Once you’ve implemented these functions and test them against the cases in the docstrings, answer the following question in the google doc template:

How do you think bigram probabilities from add-0.01 smoothing and add-1 smoothing will differ from the MLE estimates?

Part 3

In this part you will write code to calculate the perplexity of some text given a bigram language model trained on some text. Implement the calcPerplexity() function in Lab5.py.

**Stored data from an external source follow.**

DFT results

crystal, case, theory, result
water-solvated GeH(SiH3)F-H, before the bond indicated by the dash is attacked, B3LYP-D4/C-PCM, r(Ge–H_leaving) 1.538 Å
the intermediate in the aqueous cleavage of the Ge-H bond of GeH(GeH3)2-H (a cluster model of germanium) by OH⁻, "4 further explicit waters, etchant at 1 mol/L, direct path with no adduct; at this point: with the bond broken and a new group on the center", B3LYP-D4/C-PCM, r(Ge–H_leaving) 3.504 Å; internuclear separation R(Ge–O) of the new bond 1.833 Å; angle between the newly formed bond and the leaving-group bond 42 degrees
gaseous GeHMeCl, name: chlorohydrido(methyl)germanium, ωB97X-D3(BJ), germanium–hydrogen distance (centre to ligand) 1.548 Å; d(Ge–C) 1.954 Å; d(Ge–Cl) 2.164 Å; θ(C–Ge–Cl) 106 degrees; θ(C–Ge–H) 113 degrees; θ(Cl–Ge–H) 106 degrees
gaseous GeHFCl, name: chlorofluorogermyl radical, ωB97X-D3(BJ), d(Ge–H) 1.553 Å; d(Ge–F) 1.740 Å; d(Ge–Cl) 2.141 Å; θ(Cl–Ge–F) 105 degrees; θ(Cl–Ge–H) 109 degrees; θ(F–Ge–H) 106 degrees
first intermediate in the aqueous cleavage of the Ge-H bond of Ge(OH)3-H by F⁻, "3 further explicit waters, etchant at 1 mol/L, associative path; at this point: adduct", B3LYP-D4/C-PCM, r(Ge–H_leaving) 1.534 Å; internuclear separation R(Ge–F) of the new bond 1.945 Å; angle between the newly formed bond and the leaving-group bond 89 degrees
gaseous GeH3F, -, PBE0-D3(BJ), Ge-H internuclear separation (center-ligand) 1.524 Å; Ge-F internuclear separation (center-ligand) 1.739 Å; partial charge on the central Ge from IAO population analysis 0.86 e; net atomic charge of the central germanium atom by Bader partitioning 1.73 e
gaseous GeH3(NMe2)⁺, "doublet, cation of: (dimethylamino)germane", ωB97X-D3(BJ), germanium–hydrogen distance (centre to ligand) 1.524 Å; d(Ge–N) 1.955 Å; smallest angle between two Ge–H bonds at the same Ge atom 115 degrees; ∠(H–Ge–H)_max 116 degrees; smallest H–Ge–N valence angle 102 degrees; max. bond angle H-Ge-N 103 degrees
the second transition state in the aqueous cleavage of the Ge-H bond of Ge(SiH3)2F-H (a cluster model of SiGe) by OH⁻, "3 further explicit waters, etchant at 1 mol/L, associative path; at this point: Ge-H breaks and 2 H transfers", B3LYP-D4/C-PCM, r(Ge–H_leaving) 2.172 Å; magnitude of the imaginary frequency ν‡ 774 cm^-1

Computed values

Task: estimate the RPBE result for Cl in the fcc-Cu Σ9(111)/(-1-15)[1-10] asymmetric tilt GB (Γ = 1/1.00 atoms/nm²) (remark: the same calculation in r2SCAN missed its lab check).
Answer: segregation energy at the preferred site with respect to the substitutional position in bulk Cu (negative = exothermic) -0.62 eV

Q: What does scalar-relativistic PBE0 give for an isolated H⁰–O⁰ atom pair (lowest state found, head-on (180° c.m. scattering), c.m. energies) (remark: not checked against measurements)?
A: The closest-approach distance at 1000 eV is 0.0765 Å.

Task: estimate the HSE06-D3(BJ)//r2SCAN+rVV10 result for the reaction SnH4(g) → SnH3* + H* (dissociative adsorption) at the two atoms of one dimer (bare Si and bare Si) on otherwise passivated Si(001)-(2×1):Cl surface (2.36 nm² surface cell) (remark: not checked against measurements).
Answer: E_ads before reaction (negative = bound) -1.05 eV and energy of reaction from isolated reactants to product -2.86 eV

Q: What does r2SCAN+rVV10 give for tris(acetylacetonato)iridium adsorbed on a full inhibitor layer of (dimethylamino)trimethylsilane (bound by SiMe3(NMe2) + H* → SiC3H9* + C2H7N; 2.8 per nm²) on a-SiO2 with an OH site density of 4.1 sites/nm² (1.45 nm² surface unit cell) (remark: not checked against measurements; crowded by its periodic images; one patch of a glass that a learned potential made; the slab has a lower form)?
A: The molecular adsorption energy (negative if bound) is -0.85 eV.

Task: estimate the transition-state theory on r2SCAN+rVV10 result for the reaction H* + H* → H2(g) (recombinative desorption) at neighbouring atoms of two dimers in one row (Si-H and Si-H) on otherwise bare Si(001)-2×1 with one As atom in the nearest like top site that isn't bonded to the site (surface cell area 2.36 nm²) (remark: this method missed its lab check on barriers; a bare dimer is flat rather than buckled in some state).
Answer: log k (base 10, s⁻¹), 400 °C -2.7, log k (base 10, s⁻¹), 600 °C 1.1, log k (base 10, s⁻¹), 800 °C 3.5 and log k (base 10, s⁻¹), 1000 °C 5.2

Task: estimate the rev-vdW-DF2 result for SiH3SiH2 adsorbed on Ru(0001) with an O precoverage of 5.9 nm⁻² (1.02 nm² surface supercell) (remark: an adsorbate has partly split).
Answer: shortest Si–Ru bond length between adsorbate and surface 2.32 Å, shortest H–Ru bond length between adsorbate and surface 1.70 Å, maximum Si–H bond distance in the adsorbate 1.81 Å and internal Si-Si bond length of the adsorbate 2.83 Å

Q: What does HSE06-D3(BJ)//r2SCAN+rVV10 give for the reaction Si2H6(g) + H* → SiH3* + SiH4(g) (exchange with a surface group; the molecule's Si atom gives one of its own H atoms to the leaving group, and takes the surface's) at a surface Ge atom on Ge(111) surface covered with adsorbed hydrogen (surface cell area 1.25 nm²) (remark: not checked against measurements; a higher saddle may lie on the way)?
A: The activation energy from the adsorbed state is 1.69 eV, the apparent barrier referenced to separated reactants is 1.35 eV, the backward barrier from the adsorbed products is 2.11 eV and the overall activation energy, largest rise from any state to a later one, with desorption included is 1.69 eV.

Q: What does rev-vdW-DF2 give for Si3H8* -> SiH3SiHSiH3* + H* on PtSi(011) with Si termination, in the b < a < c setting?
A: The dTS(Si-H), breaking bond is 1.73 Å, the modulus of the imaginary harmonic frequency of the transition structure on a rigid slab is 223 1/cm, the net QTAIM charge on the adsorbate in the transition state is -0.23 e and the zero-point energy contribution to the forward activation barrier is -0.08 eV.

Q: What does r2SCAN-D4/SMD//B3LYP-D4 give for the aqueous oxidation of the Si-Si bond of SiH(OSiH3)(SiH3)-SiH3 (a cluster model of silicon's native oxide) by H2O2 (with 3 extra water molecules treated explicitly, 1 mol L⁻¹ etchant, oxidation via a multistep mechanism) (remark: this method missed its lab check)?
A: The G_rel of the reactant complex (RC) at 25 °C, with the infinitely separated reactants set to zero is 27.8 kJ mol⁻¹, the G_rel of the intermediate (adduct, 25 °C, separated reactants as reference) is 60.5 kJ mol⁻¹, the Gibbs free energy of TS2 (Si–O bond formation, Si–Si and O–O bond cleavage, 2 H transfers) relative to the separated reactants at 25 °C is 60.0 kJ mol⁻¹ and the free energy of the product complex with respect to the isolated reactants at 25 °C is -486.9 kJ mol⁻¹.

Q: What does PW6B95-D3(BJ)//ωB97X-D3(BJ) give for the protonolysis reaction GeH4(g) + N2H4(g) → GeH3NHNH2(g) + H2(g)?
A: The H(products) − H(reactants) at 298 K is 13.4 kJ mol⁻¹.

Task: estimate the transition-state theory on r2SCAN+rVV10 result for the reaction Hf(NMe2)4 → Hf(NMe2)3* + NMe2* (Hf(NMe2)4 = tetrakis(dimethylamido)hafnium) at a full inhibitor layer of methanethiol (bound by MeSH → CH3S* + ½ H2; 8.1 per nm²) on bare W(110) (1.48 nm² cell, gas at 10 Pa) (remark: not checked against measurements; from a constrained structure, not a true saddle; with estimated vibrations).
Answer: log10 of the attempt frequency for reaction from the adsorbed state in s⁻¹ at 250 °C 8.2 and log10 k_fwd (k_fwd in s⁻¹, adsorbed reactant) at 250 °C -43.7

Q: What does CCSD(T)//ωB97X-D3(BJ) give for the gas-phase dissociative ionization e⁻ + GaCpMe → GaCp + CH3⁺ + 2 e⁻ (remark: not checked against measurements)?
A: The reaction threshold energy from thermochemistry at 0 K is 10.05 eV.

Task: estimate the ωB97X-D3(BJ) result for the gas-phase reaction TiCl4 + cyclo[CH2SiH2CH2SiH2] → Ti(CH2SiH2CH2SiH2Cl)Cl3 (second reactant: a molecular model of a carbosilane ring of two Si; surface modeled: a low-k organosilicate).
Answer: r(Ti···Cl) in the product (cleaved bond) 4.46 Å, MBO(Ti···Cl) for the cleaved bond in the product 0.00, Ti–C internuclear separation for the product's new bond 1.99 Å, Mayer bond order of the product's new titanium–carbon bond 1.16, Si–Cl internuclear separation for the product's new bond 2.07 Å and Mayer bond order of the product's new silicon–chlorine bond 1.08

Q: What does PBEsol (partly with r2SCAN force constants) + T-matrix and Boltzmann transport give for Al_In in InP (charge q = 0, n_def = 1×10²⁰ cm⁻³) (remark: the same calculation in r2SCAN missed its lab check)?
A: The suppression of the phonon thermal conductivity at 300 K is 44 % and the Δ(1/κ) at 300 K is 15 m K/kW.

Q: What does r2SCAN give for Ti on Si's site in TiSi2 in Fddd (with a the shortest axis and c the longest)?
A: The relaxation volume V_rel calculated with a supercell of 192 lattice sites is 6.6 Å3, the minimum interatomic distance between the defect atom and Si is 2.60 Å, the Δr(Ti), displacement of the defect atom from the site centre is 0.11 Å and the Bader net charge of the titanium atom forming the defect is 1.01 e.

Q: What does HSE06 give for Hf0.25Zr0.75O2:Ge (3.12 cat%) in the monoclinic P21/c phase (stress-free, Zr24Hf7GeO64 SQS supercell, one configuration) (remark: not checked against measurements)?
A: The calculated Eg (counting any defect levels) is 5.31 eV.

Q: What does r2SCAN+rVV10 give for a supported Ta_5 cluster on 1L HfS2 (1T polytype) (adsorption only, no surface reaction) (remark: this method missed its lab check; the program warned about an electronic state)?
A: The energy of the heaped or upright form less the flat-lying form is -1.04 eV.

Q: What does r2SCAN-D4//PBE0-D3(BJ) give for the gas-phase reaction GaMe2Cl + HF → GaMe2F + HCl (remark: not checked against measurements; the saddle lies below the separated products; the reactants first form a complex; the barrier from the reactants' complex may be much higher)?
A: The enthalpy of activation at 298 K (one step, relative to separated reactants) is -18.4 kJ mol⁻¹.

Task: estimate the HSE06 on r2SCAN+rVV10 geometries result for polar orthorhombic (Pca21) HfO2 with B on 6.25% of the cation sites and compensating vacancies on 1.56% of the O sites (zero stress, one Hf30B2O63 SQS supercell, coherent switching path through the t-phase) (remark: the tetragonal structure is distorted).
Answer: calculated Eg (at the transition state) 5.78 eV

Q: What does HSE06 ΔSCF on r2SCAN geometries give for a hydroxyl's O at interstitial H (charge +1) in amorphous In-Ga oxide (In:Ga = 1:1) (remark: a learned potential made the glass; without the cell's charged background, about 0.2 eV higher per unit of positive charge; some sites include a lasting rearrangement of the glass)?
A: The average O 1s BE shift for the 4 sites with 1 In and 1 Ga nearest neighbors (vs. the O mean in the defect-free film) is 1.09 eV.

Q: What does PBEsol give for polar orthorhombic (Pca21) Hf0.5Zr0.5O2 with N on 1.56% of the anion sites and F on 1.56% of the anion sites (stress-free, one quasi-random Hf16Zr16O62NF cell, single domain, axis 1 the long one and 3 along the polarization as counted from fluorite) (remark: not checked against measurements)?
A: The piezoelectric tensor component e33 is -1.30 C/m2, the piezoelectric tensor component e31 is -1.49 C/m2, the piezoelectric tensor component e32 is -1.53 C/m2, the piezoelectric tensor component e15 is -0.24 C/m2 and the piezoelectric tensor component e24 is 0.69 C/m2.

Task: estimate the B3LYP-D4/C-PCM result for the first transition state in the aqueous cleavage of the Si-N bond of Si(NHSiH3)2F-NHSiH3 (a cluster model of silicon nitride) by H3PO4 with H3O⁺ (3 further explicit waters, etchant at 1 mol/L, its parts already together, associative path; at this point: Si-O forms).
Answer: r(Si–N_leaving) 1.839 Å, imaginary frequency magnitude 43 1/cm, forming Si–O bond distance 2.953 Å and bond angle between the attacking and departing groups 79 °

Q: What does ωB97M(2) with measured sublimation enthalpies and rev-vdW-DF2's formation energy of the solid give for the reaction NbBr5(g) + 2 SiCl4(g) + 13/2 H2(g) → NbSi2(s) + 5 HBr(g) + 8 HCl(g) (remark: the same calculation in ωB97M-V missed its lab check)?
A: The reaction enthalpy at 298 K is 7.09 eV.

Q: What does PBEsol ΔSCF on r2SCAN+rVV10 geometries give for a C atom (bonded to H and 2 C, and to 2 Ru of the surface; one of 2 alike) of intact adsorbed CoCp2 on bare RuAl(110) (coverage 1.00 per nm²) (remark: not checked against measurements; partly dissociated, with a bond stretched by over 18%; at best metastable, as a reacted form is lower)?
A: The C 1s binding energy shift relative to C bonded to 4 H in gas-phase CH4, with the work function of the adsorbate-free surface added is -1.20 eV.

## B1 aluminum nitride
HSEsol results
theoretical E_gap: 5.87 eV
experimental value: AlN (phase not stated): band gap = 6.0 eV (gate dielectric)

## SnHfSi2O8 (No. 119), -3.6% biaxial strain in the (001) plane
HSE06@PBE results
theoretical E_gap: 4.90 eV

## Al3As2Sb (No. 156), +1.5% uniaxial strain along [0001], other dimensions held
GW (G0W0 from PBE) results
theoretical E_gap: 1.19 eV

## In2SbAs (No. 115), +3% uniaxial strain along [001], other dimensions held
HSE06 results
theoretical E_gap: 0.00 eV
experimental value: InAs0.50Sb0.50 (alloy, zinc blende, F-43m): band gap = 0.11 eV (film, 5 K, magneto-infrared transmission)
First-principles data

* BaLaIn (P4/nmm): r²SCAN largest spin moment within a sphere 0.28 μB
* Sc3Rh2 (P4/mmm): r²SCAN plasma frequency 3.11 eV, rms Fermi velocity 3.93 ×10⁵ m/s, resistivity times mean free path 21.9 ×10⁻¹⁶ Ω m², lowest plasma frequency 2.54 eV, highest plasma frequency 3.36 eV, resistivity times mean free path along best axis 19.3 ×10⁻¹⁶ Ω m²
* LuNpO3 (Pnma): r²SCAN+U electrons per atom (filled shells, Lu 5d) 1.2, band centre from the valence band top (filled shells, Lu 5d) -4.67 eV, electrons per atom (filled shells, Lu 4f) 14, band centre from the valence band top (filled shells, Lu 4f) -3.53 eV, electrons per atom (filled shells, Np 6d) 1.2, band centre from the valence band top (filled shells, Np 6d) -4.57 eV
* ThCo2P2 (P4/nmm): r²SCAN mean Bader basin volume (Th) 19.3 Å³, mean Bader basin volume (Co) 11.5 Å³, mean Bader basin volume (P) 15.6 Å³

First-principles data

Crystal	Symmetry	System	Theory	Remark	Transition level above valence band (-2/-3) [eV]
2H-MoSe2	P63/mmc	Al on Mo's site	G0W0 from r2SCAN + r2SCAN+rVV10 relaxation energies	a charge may not be stable; a doubtful quasiparticle; not converged with the cell's size; not checked against measurements	1.42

Within r²SCAN, a neutral missing Mo atom (site 2 of 8) in WMo9Ge4Si2 (space group P1, triclinic) (32-atom cell, chemical potentials of the pure elements) is found to have a defect formation energy of 1.18 eV.
Ca3Ag2Zn(100) surface (space group Cmmm, orthorhombic) (12.8 Å thick film) was studied in rev-vdW-DF2, where its work function equals 3.11 eV.
Rb2VCl3F (space group Immm, orthorhombic) was studied in GGA-PBEsol (remark: not the ground state), where its energy of formation equals -1.89 eV/atom.
P substituting for Se in Sn4SeTe3 (space group Cmmm) (1 in 4) was studied in SevenNet-0 (machine-learned potential), where its substitution energy equals 1.03 eV.
In2GeSTe2(110) surface (space group I4mm, tetragonal) (8.9 Å thick film) was studied in GGA-PBEsol (remark: doubtful: the cell's symmetry or starting geometry may have kept it from a lower structure), where its density of states within about 0.2 eV of the Fermi level equals 0.364 states/eV per atom.
LuH2Br (space group R-3m, rhombohedral) was studied in PET-OMAD-S+D3(BJ) (machine-learned potential) (remark: without LO-TO splitting), where its top optical phonon equals 1381 cm-1.
MgPbS2 (space group C2/m, monoclinic) was studied in r²SCAN, where its hole mass (harmonic mean over directions) equals 0.696 m_e.
Zn substituting for Ni (site 1 of 5) in NbCrNi14 (space group P4/mmm, tetragonal) (on 1 of 28 sublattice sites) was studied in r²SCAN, where its density of states within about 0.4 eV of the Fermi level equals 1.008 states/eV per atom, its spin polarisation near the Fermi level equals -34.70 % and its largest spin moment on one atom equals 2.420 μB.
WCoNi2 (space group I4/mmm) was studied in DFT-LDA, where its calculated band gap equals 0.00 eV.
Within r²SCAN, Rb3CrH6(110) surface (space group Fm-3m, cubic) (6.2 Å thick film) is found to have an ionization energy of 3.41 eV.
Within GGA-PBEsol, the (11-20) surface of CoPt2Ni3 (space group P3m1) (7.9 Å film) is found to have a calculated band gap of 0.00 eV.
Within vdW-DF2, neutral H at an interstitial site in CaCu11Si (space group P-1, triclinic) (26-atom cell, chemical potentials of the pure elements) (remark: doubtful: it includes the strain energy of another functional's geometry) is found to have a defect formation energy of 0.51 eV.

Computed values

r2SCAN+rVV10 run on monoclinic Al2Sn2O5 (space group P2_1) finished: density ρ = 5.34 g/cm3, decomposition energy (negative if stable) = 39 meV per atom, cohesion energy = 5.67 eV per atom
r2SCAN run on cubic boron arsenide finished: density ρ = 5.20 g/cm3, decomposition energy (negative if stable) = 19 meV per atom, cohesion energy = 4.63 eV per atom [experiment: density = 5.22 g/cm³]
r2SCAN run on orthorhombic Sr2RuO5 (space group Pnma) finished: density ρ = 5.17 g/cm3, decomposition energy (negative if stable) = 39 meV per atom, cohesion energy = 5.15 eV per atom
r2SCAN run on trigonal CaIr3 (space group P3m1) finished: density ρ = 15.02 g/cm3, decomposition energy (negative if stable) = 48 meV per atom, cohesion energy = 6.22 eV per atom, electronic DOS g(EF) = 0.78 per eV per atom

Once you’ve implemented the functions and tested it against the cases in the docstrings, answer the following questions in the google doc template:

Why do you think the sentence it was the black kitten’s fault entirely has a lower perplexity than it was not the black cat’s fault really?
Why do the sentences here is a random sentence and here is a random sentence matched for length have roughly the same perplexity?

Part 4

In this part, you will train and evaluate bigram models on larger texts. Answer any questions in the google doc template, and include screenshots where relevant.

Train a add-1 bigram model on through_the_looking_glass.txt
Compute the perplexity of your trained model on through_the_looking_glass.txt, alice_in_wonderland.txt and sherlock_holmes.txt. What do you observe? Does this make sense?
Try different values of k for add-k smoothing and identify what is the best value of k on through_the_looking_glass.txt. Does this value also result in the lowest perplexity for alice_in_wonderland.txt and sherlock_holmes.txt? You can also play around with the choice to mark the starts and ends with [BOS] and [EOS]
Based on your answer to the previous question, explain why it is necessary to have three different datasets: train (to train the model), validation (to find the best hyperparameters), test (to evaluate the final model).
Bonus Do you think it is possible to directly compare perplexity of models that use different tokenizers? Why or why not?